More than two thirds of New Yorkers do not want Muslims to build an Islamic center near the site of the 9/11 attacks on Manhattan, although nearly all agree that they have the legal right, a poll said Friday.

The poll by Quinnipiac University showed 67 percent of voters across New York state want the mosque and community center to be moved further from Ground Zero than the currently proposed site two blocks away.

The poll found that 57 percent of respondents thought the project was "wrong," while 32 percent said it was "appropriate" -- with Republicans overwhelming opposed, by 90 percent, and Democrats split 50-34 percent.

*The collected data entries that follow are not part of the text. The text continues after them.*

Calculated properties

[PBEsol] Al2GaB2P5 (No. 160): polycrystalline transverse sound velocity = 4.552 km s⁻¹, elastic-constant Debye temperature T_D = 588.9 K
[PBEsol] La2Al3Si (Pmm2): polycrystalline transverse sound velocity = 3.452 km s⁻¹, elastic-constant Debye temperature T_D = 396.5 K
[EAM (force field)] Cu3AuAg (C2/c): polycrystalline transverse sound velocity = 1.449 km s⁻¹, elastic-constant Debye temperature T_D = 201.6 K
[PET-OMat-S (machine-learned potential)] Ni6Rh3ScY2 (No. 12): polycrystalline transverse sound velocity = 2.561 km s⁻¹, elastic-constant Debye temperature T_D = 349.7 K
[r2SCAN] CsBr (No. 160): polycrystalline transverse sound velocity = 1.162 km s⁻¹, elastic-constant Debye temperature T_D = 106.1 K; vs observed: CsBr (CsCl structure, Pm-3m): Debye temperature = 123 K (298 K, from Debye-Waller factors, X-ray/neutron diffraction or Mossbauer); CsBr (CsCl type, Pm-3m): transverse speed of sound = 1.408 km/s (single crystal, 298 K, Hill average of single-crystal constants, ultrasonic pulse)
[MACE-MPA-0 (machine-learned potential)] Mn3FeNi2Al6 (Cmmm): polycrystalline transverse sound velocity = 3.589 km s⁻¹, elastic-constant Debye temperature T_D = 511.3 K
[PBEsol] ZrLi2K2Se4 (No. 21): polycrystalline transverse sound velocity = 1.457 km s⁻¹, elastic-constant Debye temperature T_D = 160.5 K
[PBEsol] SrSe3 (No. 7): polycrystalline transverse sound velocity = 1.609 km s⁻¹, elastic-constant Debye temperature T_D = 178.3 K
[PBEsol] RbVOBr3Cl (P1): polycrystalline transverse sound velocity = 1.122 km s⁻¹, elastic-constant Debye temperature T_D = 123.1 K
[SevenNet-l3i5 (machine-learned potential)] Hf2ZrN4 (C2/m): polycrystalline transverse sound velocity = 3.334 km s⁻¹, elastic-constant Debye temperature T_D = 463.5 K
[PET-OMat-S (machine-learned potential)] ordered ScTe1.75Se0.25 (No. 8): polycrystalline transverse sound velocity = 1.982 km s⁻¹, elastic-constant Debye temperature T_D = 220.4 K
[SevenNet-0 (machine-learned potential)] Zn3MgSTe3 (No. 25): polycrystalline transverse sound velocity = 1.749 km s⁻¹, elastic-constant Debye temperature T_D = 193.0 K
[PBEsol] SnPbMg2S4 (No. 10): polycrystalline transverse sound velocity = 2.673 km s⁻¹, elastic-constant Debye temperature T_D = 320.4 K
[SevenNet-0 (machine-learned potential)] GaAl2PO7 (No. 8): polycrystalline transverse sound velocity = 4.266 km s⁻¹, elastic-constant Debye temperature T_D = 643.4 K
[PBEsol] ordered Si0.5Ge0.125Sn0.375 (No. 3): polycrystalline transverse sound velocity = 2.937 km s⁻¹, elastic-constant Debye temperature T_D = 330.8 K
[PBEsol] Bi2Sb4O8S (P-1): polycrystalline transverse sound velocity = 1.752 km s⁻¹, elastic-constant Debye temperature T_D = 220.7 K
[MACE-MPA-0 (machine-learned potential)] ZnAlGa2Fe8 (No. 2): polycrystalline transverse sound velocity = 2.919 km s⁻¹, elastic-constant Debye temperature T_D = 419.8 K
[Stillinger-Weber (force field)] Cd4Zn2Te5Se (No. 8): polycrystalline transverse sound velocity = 1.934 km s⁻¹, elastic-constant Debye temperature T_D = 205.0 K
[PET-OMat-S (machine-learned potential)] Nb2Ta2Hf4SiGe3 (No. 5): polycrystalline transverse sound velocity = 2.513 km s⁻¹, elastic-constant Debye temperature T_D = 317.0 K
[r2SCAN] Si2S3O (No. 5): polycrystalline transverse sound velocity = 3.407 km s⁻¹, elastic-constant Debye temperature T_D = 408.0 K
[PBEsol] AlGa2AsSeS2 (No. 8): polycrystalline transverse sound velocity = 2.503 km s⁻¹, elastic-constant Debye temperature T_D = 292.8 K
[PET-MAD-S 1.6 (machine-learned potential)] VHf3C4 (No. 221): polycrystalline transverse sound velocity = 3.934 km s⁻¹, elastic-constant Debye temperature T_D = 570.0 K
[optB88-vdW] KTlZn2F6 (Fm-3m): polycrystalline transverse sound velocity = 2.516 km s⁻¹, elastic-constant Debye temperature T_D = 346.0 K
[PET-OMAD-S (machine-learned potential)] ordered Pt5Si0.5Ge0.5 (No. 2) (remark: doubtful: it relaxed to a cell whose proportions differ from the given one's by over 8%): polycrystalline transverse sound velocity = 1.704 km s⁻¹, elastic-constant Debye temperature T_D = 233.2 K
[PBEsol] monoclinic ZrO2 (P21/c): polycrystalline transverse sound velocity = 3.934 km s⁻¹, elastic-constant Debye temperature T_D = 576.0 K; vs observed: ZrO2 (phase not stated): transverse speed of sound = 3660 m/s, or 3.66 km/s (ceramic, sample density 5.70 g/cm3)
[PET-OMat-S+D3(BJ) (machine-learned potential)] Cd2Zn2SSe2Te (No. 38): polycrystalline transverse sound velocity = 1.883 km s⁻¹, elastic-constant Debye temperature T_D = 212.2 K
[PET-MAD-S 1.6 (machine-learned potential)] Ra2Ba3SrSe6 (Cm): polycrystalline transverse sound velocity = 2.087 km s⁻¹, elastic-constant Debye temperature T_D = 207.4 K
[PBEsol] Pb3CaF8 (No. 221): polycrystalline transverse sound velocity = 1.977 km s⁻¹, elastic-constant Debye temperature T_D = 261.9 K
[PET-MAD-S 1.6 (machine-learned potential)] Ti2HfTe3H6 (No. 8): polycrystalline transverse sound velocity = 2.208 km s⁻¹, elastic-constant Debye temperature T_D = 311.5 K
[PBEsol] Sn2SrSbAs (No. 12): polycrystalline transverse sound velocity = 2.181 km s⁻¹, elastic-constant Debye temperature T_D = 233.2 K
[PBEsol+D3] ordered InP0.75As0.25 (No. 156): polycrystalline transverse sound velocity = 2.436 km s⁻¹, elastic-constant Debye temperature T_D = 273.8 K
[PET-OMat-S+D3(BJ) (machine-learned potential)] CsRb3Br8 (Cm): polycrystalline transverse sound velocity = 0.957 km s⁻¹, elastic-constant Debye temperature T_D = 92.28 K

However, 80 percent agreed the project was legally allowed to go ahead.

"Almost all New Yorkers agree that America's belief in freedom of religion gives Muslims the right to build the mosque," Maurice Carroll, director of the Quinnipiac University Polling Institute, said.

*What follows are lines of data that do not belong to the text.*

First-principles data

| Formula | Symmetry | Case | Method | Remark | Result | measured |
|---|---|---|---|---|---|---|
| AlSiTe | R$\bar{3}$m | - | PBEsol on HSE06 bands + spin-orbit coupling | - | electron mobility averaged over all directions at 300 K 49.83 cm²/Vs; μ$_{e}$ in the basal plane at 300 K 47.59 cm²/Vs; μ$_{e}$ along c at 300 K 54.31 cm²/Vs; 300 K hole mobility μ$_{p}$, avg. over crystal directions 316.9 cm²/Vs; μ$_{h}$ in the basal plane at 300 K 144.8 cm²/Vs; μ$_{h}$ (∥ c, 300 K) 661.1 cm²/Vs | - |
| HfSnS4 | P3m1 | - | PBEsol on HSE06 bands + spin-orbit coupling | - | electron mobility averaged over all directions at 300 K 27.68 cm²/Vs; μ$_{e}$ in the basal plane at 300 K 40.56 cm²/Vs; μ$_{e}$ along c at 300 K 1.922 cm²/Vs; 300 K electron mobility averaged within the strain plane 40.56 cm²/Vs; electron mobility μ$_{⊥}$ (perpendicular to the strained plane, T = 300 K) 1.922 cm²/Vs; 300 K hole mobility μ$_{p}$, avg. over crystal directions 26.06 cm²/Vs | - |
| ordered In$_{0.5}$Ga$_{0.5}$N | P3m1 | - | PBEsol on HSE06 bands + spin-orbit coupling | - | electron mobility averaged over all directions at 300 K 1913 cm²/Vs; μ$_{e}$ in the basal plane at 300 K 1801 cm²/Vs; μ$_{e}$ along c at 300 K 2136 cm²/Vs; μ$_{n}$ (∥ stress, 300 K) 2136 cm²/Vs; electron mobility μ$_{e}$ at 300 K averaged over directions normal to the stress axis 1801 cm²/Vs; 300 K hole mobility μ$_{p}$, avg. over crystal directions 49.96 cm²/Vs | - |
| LiZrPdGa | F$\bar{4}$3m | - | PBEsol on HSE06 bands + spin-orbit coupling | - | electron mobility averaged over all directions at 300 K 61.59 cm²/Vs; 300 K hole mobility μ$_{p}$, avg. over crystal directions 96.44 cm²/Vs | - |
| Ga$_{2}$SSe$_{2}$ | Imm2 | (001)-plane biaxial strain: +2% | PBEsol on HSE06 bands + spin-orbit coupling | - | electron mobility averaged over all directions at 300 K 337.3 cm²/Vs; 300 K electron mobility averaged within the strain plane 339.1 cm²/Vs; electron mobility μ$_{⊥}$ (perpendicular to the strained plane, T = 300 K) 333.7 cm²/Vs; 300 K hole mobility μ$_{p}$, avg. over crystal directions 12.01 cm²/Vs; ⟨μ$_{h}$⟩ in the strained plane (300 K) 13.14 cm²/Vs; hole mobility μ$_{⊥}$ at 300 K (perpendicular to the strain plane) 9.743 cm²/Vs | - |
| SrPbSe2 | P4/mmm | - | PBEsol on HSE06 bands + spin-orbit coupling | - | electron mobility averaged over all directions at 300 K 359.2 cm²/Vs; μ$_{e}$ in the basal plane at 300 K 366.4 cm²/Vs; μ$_{e}$ along c at 300 K 344.8 cm²/Vs; 300 K hole mobility μ$_{p}$, avg. over crystal directions 263.5 cm²/Vs; μ$_{h}$ in the basal plane at 300 K 273.3 cm²/Vs; μ$_{h}$ (∥ c, 300 K) 243.9 cm²/Vs | - |
| InAl$_{2}$P$_{2}$Bi | I$\bar{4}$m2 | - | PBEsol on HSE06 bands + spin-orbit coupling | - | electron mobility averaged over all directions at 300 K 2712 cm²/Vs; μ$_{e}$ in the basal plane at 300 K 3005 cm²/Vs; μ$_{e}$ along c at 300 K 2126 cm²/Vs; 300 K hole mobility μ$_{p}$, avg. over crystal directions 1390 cm²/Vs; μ$_{h}$ in the basal plane at 300 K 1845 cm²/Vs; μ$_{h}$ (∥ c, 300 K) 480.0 cm²/Vs | - |
| LiSnN | P6$_{3}$mc | - | PBEsol on HSE06 bands + spin-orbit coupling | - | electron mobility averaged over all directions at 300 K 135.6 cm²/Vs; μ$_{e}$ in the basal plane at 300 K 154.1 cm²/Vs; μ$_{e}$ along c at 300 K 98.56 cm²/Vs; 300 K hole mobility μ$_{p}$, avg. over crystal directions 185.6 cm²/Vs; μ$_{h}$ in the basal plane at 300 K 190.6 cm²/Vs; μ$_{h}$ (∥ c, 300 K) 175.5 cm²/Vs | - |
| Zn3S2Se | I-4m2 | - | PBEsol on HSE06 bands + spin-orbit coupling | doubtful | electron mobility averaged over all directions at 300 K 501.3 cm²/Vs; μ$_{e}$ in the basal plane at 300 K 502.3 cm²/Vs; μ$_{e}$ along c at 300 K 499.2 cm²/Vs; 300 K electron mobility averaged within the strain plane 500.8 cm²/Vs; electron mobility μ$_{⊥}$ (perpendicular to the strained plane, T = 300 K) 502.3 cm²/Vs; 300 K hole mobility μ$_{p}$, avg. over crystal directions 57.72 cm²/Vs | - |
| TiSi$_{2}$C$_{3}$ | I$\bar{4}$m2 | under uniaxial strain of +0.75% in the [001] direction | PBEsol on HSE06 bands + spin-orbit coupling | - | electron mobility averaged over all directions at 300 K 66.65 cm²/Vs; μ$_{n}$ (∥ stress, 300 K) 10.52 cm²/Vs; electron mobility μ$_{e}$ at 300 K averaged over directions normal to the stress axis 94.72 cm²/Vs | - |
| rock-salt MgO | - | under uniaxial strain of +1% in the [001] direction | PBEsol on HSE06 bands + spin-orbit coupling | - | electron mobility averaged over all directions at 300 K 307.1 cm²/Vs; μ$_{n}$ (∥ stress, 300 K) 301.9 cm²/Vs; electron mobility μ$_{e}$ at 300 K averaged over directions normal to the stress axis 309.7 cm²/Vs | unstrained MgO (rocksalt, Fm-3m): electron mobility 10 cm²/(V s) (300 K, Hall mobility) |
| ordered Mg$_{0.5}$Zn$_{0.5}$O | P$\bar{4}$m2 | - | PBEsol on HSE06 bands + spin-orbit coupling | - | electron mobility averaged over all directions at 300 K 217.4 cm²/Vs; μ$_{e}$ in the basal plane at 300 K 218.1 cm²/Vs; μ$_{e}$ along c at 300 K 215.8 cm²/Vs; μ$_{n}$ (∥ stress, 300 K) 215.8 cm²/Vs; electron mobility μ$_{e}$ at 300 K averaged over directions normal to the stress axis 218.1 cm²/Vs | - |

Debate over the mosque's future has become a volatile issue ahead of November 2 legislative and state elections.

Opponents to the planned Islamic center near the site of the September 11, 2001 attacks say its presence there would be offensive to the memory of the 2,752 people killed in the World Trade Center by Islamist militants.

Critics on the right and in the increasingly influential Tea Party movement go further, claiming the positioning of a mosque so close to Ground Zero desecrates sacred ground and would celebrate terrorism.

The New York imam behind the project, Feisal Abdul Rauf, says he wants to create a showcase for moderate Muslims and promote post-9/11 healing between Americans as a whole and the often marginalized Muslim community.

New York's mayor, Michael Bloomberg, and President Barack Obama have spoken repeatedly in support of the right of Muslims to build a mosque where they please.